- Problem details
Please output exactly the run of lines that starts at the line with "Computed values" and ends at the last line of the records below.

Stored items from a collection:

□ □ □ □

Simulation summary

At the r²SCAN+rVV10 level, SrIn2Se2S2 (space group Cccm) shows a magnetic moment of 0.0 Bohr magnetons per atom. At the r²SCAN level, Ti5Mo (space group P-1) shows a magnetic moment of 0.0 Bohr magnetons per atom. According to r²SCAN, Mg6AgGa3 (space group P21/m) has a magnetic moment of 0.0 Bohr magnetons per atom. At the r²SCAN level, Hf2Rh3In2 (space group R-3m) shows a magnetic moment of 0.0 Bohr magnetons per atom.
Simulation summary

## iron (Fe) [No. 166], (0001) facet, 7.7 Å thick film
LDA results
remark: doubtful: it includes the strain energy of another functional's geometry
surface energy: 3.4 J m⁻²
measured: Fe (Im-3m): mean surface energy = 1.95 J/m²

## Rb2PdI6 [I4/m]
SevenNet-0 (machine-learned potential) results
remark: doubtful; without LO-TO splitting
highest phonon wavenumber at q = 0 (without LO–TO splitting): 140 cm^-1

## Mg2Ir5CuB2 [No. 127], Zn replacing Ir (ZnIr) (4-fold site), site fraction 1/20
r²SCAN results
remark: doubtful
D(E) averaged from about 0.4 eV below to about 0.4 eV above E_F: 0.374 states/eV per atom

## Ba2RuN2 [No. 139], neutral N vacancy defect (VN), 25-atom simulation cell, with respect to the elemental phases
PET-OMat-S (machine-learned potential) results
formation energy: 2.9 eV

## AgCd2GaSe4 [No. 121]
PBEsol results
lowest optical-branch frequency at the BZ center (negative for an imaginary mode): 32.80 cm^-1

## Ti3B4 (010) surface [No. 71], 8.1 Å thick film
PET-OMAD-S (machine-learned potential) results
surface energy: 3.6 J m⁻²

## SrPb2Br6 [No. 12]
DD-r2SCANH results
computed band gap: 4.3 eV

## Pd14CuBi [No. 38], neutral Pd vacancy defect (VPd) (site 5 of 7), 32-atom simulation cell, with respect to the elemental phases
PBEsol results
formation energy: 1.5 eV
Calculated properties

CsPPt (No. 187) by r²SCAN => mean atomic volume 27.4 Å³/atom
Be5Nb (No. 191) by GGA-PBE => mean atomic volume 9.5 Å³/atom
FMg3N3Zr (No. 221) by r²SCAN => mean atomic volume 10.9 Å³/atom
Ir2KSi2 (No. 139) by r²SCAN => mean atomic volume 18.5 Å³/atom
ScNb2AlC2 (P63/mmc) by r²SCAN => mean atomic volume 14.0 Å³/atom
Ba2Ta2O7 (Cmcm) by r2SCAN+rVV10 => mean atomic volume 14.5 Å³/atom
ThBe2Ge2 (I4/mmm) by GGA-PBEsol => mean atomic volume 16.1 Å³/atom
NaCuZrSe3 (Cmcm) by HSE => mean atomic volume 22.3 Å³/atom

orthorhombic Th2S3 in #62 / OFR2 / E_f: -2.10 eV/atom [measured: formation enthalpy -258.6 kcal/mol (298 K, solution calorimetry)]
AuCu3-type UAl3 / revPBE / E_f: -0.17 eV/atom [measured: formation enthalpy -105.5 kJ/mol, or -0.2734 eV/atom (cubic, 298 K)]
hexagonal GdAgGe in #189 / optB88-vdW / E_f: -0.66 eV/atom
CsCl-type TlBr in Pm-3m / optB86b-vdW / E_f: -0.85 eV/atom [measured: formation enthalpy -173.2 kJ/mol, or -0.8975 eV/atom (298.15 K)]
monoclinic Rb4Ge(P2S6)2 in #15 / HSE06 hybrid DFT / E_f: -0.75 eV/atom
orthorhombic CsYZnSe3 in #63 / optB86b-vdW / E_f: -1.48 eV/atom
PdTe2 in P-3m1 / r2SCAN, corrected for spin-orbit coupling / E_f: -0.33 eV/atom [measured: formation enthalpy -75.75 kJ/mol (298.15 K, solution calorimetry)]
orthorhombic Pd2Ga in #62 / revTPSS / E_f: -0.70 eV/atom [measured: formation enthalpy -193.2 kJ/mol (powder, direct synthesis calorimetry)]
Calculated properties

NaIn₂AlTe₄ [No. 23] (start: r²SCAN) was studied in GW (G0W0@r2SCAN), where its calculated band gap equals 2.1 eV.

Li₅BeTlB₃ [No. 25] was studied in a learned potential, on a structure that the potential relaxed and DFT didn't, where its volume by a learned potential, on a structure that it relaxed and DFT didn't equals 13.36 Å³ per atom, its formation energy by a learned potential, on a structure that it relaxed and DFT didn't equals -0.019 eV per atom and its energy above rivals by a learned potential, on a structure that it relaxed and DFT didn't equals 206 meV per atom.

Ga₄P₃SCl [No. 31] was studied in r2SCAN+D4, where its density-of-states mass of the electrons equals 2.76 mₑ, its electrons' least distance to the next band, among the states near their edge equals 0.00 eV, its electron mass in the lightest direction equals 0.47 mₑ, its electron mass in the heaviest direction equals 21.98 mₑ, its electrons' distance to the next band at their edge equals 0.02 eV and its density-of-states mass of the holes equals 0.68 mₑ.

TiMo₂ [No. 164] was studied in DFT-r2SCAN, where its density equals 8.44 g/cm³, its cohesive energy equals 5.43 eV/atom and its states at Fermi level equals 1.05 per eV per atom.

Within DFT-r2SCAN, MgPdGa [Pnma] is found to have a resistivity at 300 K of a square wire 8 nm wide in r2SCAN of 17.5 μΩ cm.

Within DFT-r2SCAN, TlAu₂InS₄ [No. 10] is found to have a net moment of 0.0 μB/atom.

Within DFT-HSE06, In₃P₄H₃ [No. 186] is found to have a net moment of 0.0 μB/atom.

Within DFT-r2SCAN, orthorhombic LiMgN is found to have a density-of-states mass of the electrons of 0.56 mₑ, an electron mass in the lightest direction of 0.35 mₑ, an electron mass in the heaviest direction of 0.45 mₑ, an electrons' distance to the next band at their edge of 0.04 eV, a density-of-states mass of the holes of 3.03 mₑ and a hole mass in the lightest direction of 0.84 mₑ.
At the r²SCAN+rVV10 level, orthorhombic Cd1 P1 (Pbca, no. 61) shows a compression modulus of 71 GPa.

At the GGA-PBEsol level, cubic Hg2 O1 Sc2 (Fd-3m, no. 227) shows an E_form of -1.44 eV per atom.

At the HSEsol level, monoclinic Ag1 Co1 Ni1 O4 (P2/m, no. 10) shows a calculated Eg (direct) of 2.01 eV, a density ρ of 6.10 g/cm3 and an energy relative to competing phases of 90 meV/atom.

At the r²SCAN level, monoclinic Al6 Ni5 O14 (P2/m, no. 10) shows a largest atomic magnetic moment of 1.57 μB, a magnetisation μ0M of 0.00 T and an energy gain of the FM state over the most stable alternative spin configuration of -154 meV per magnetic atom.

Computed values

EuNi2 in P6_3/mmc, No. 194
functional: r2SCAN
shear modulus: 40 GPa
Young's modulus: 105 GPa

□ □ □ □

- Finished exercise
Computed values

EuNi2 in P6_3/mmc, No. 194
functional: r2SCAN
shear modulus: 40 GPa
Young's modulus: 105 GPa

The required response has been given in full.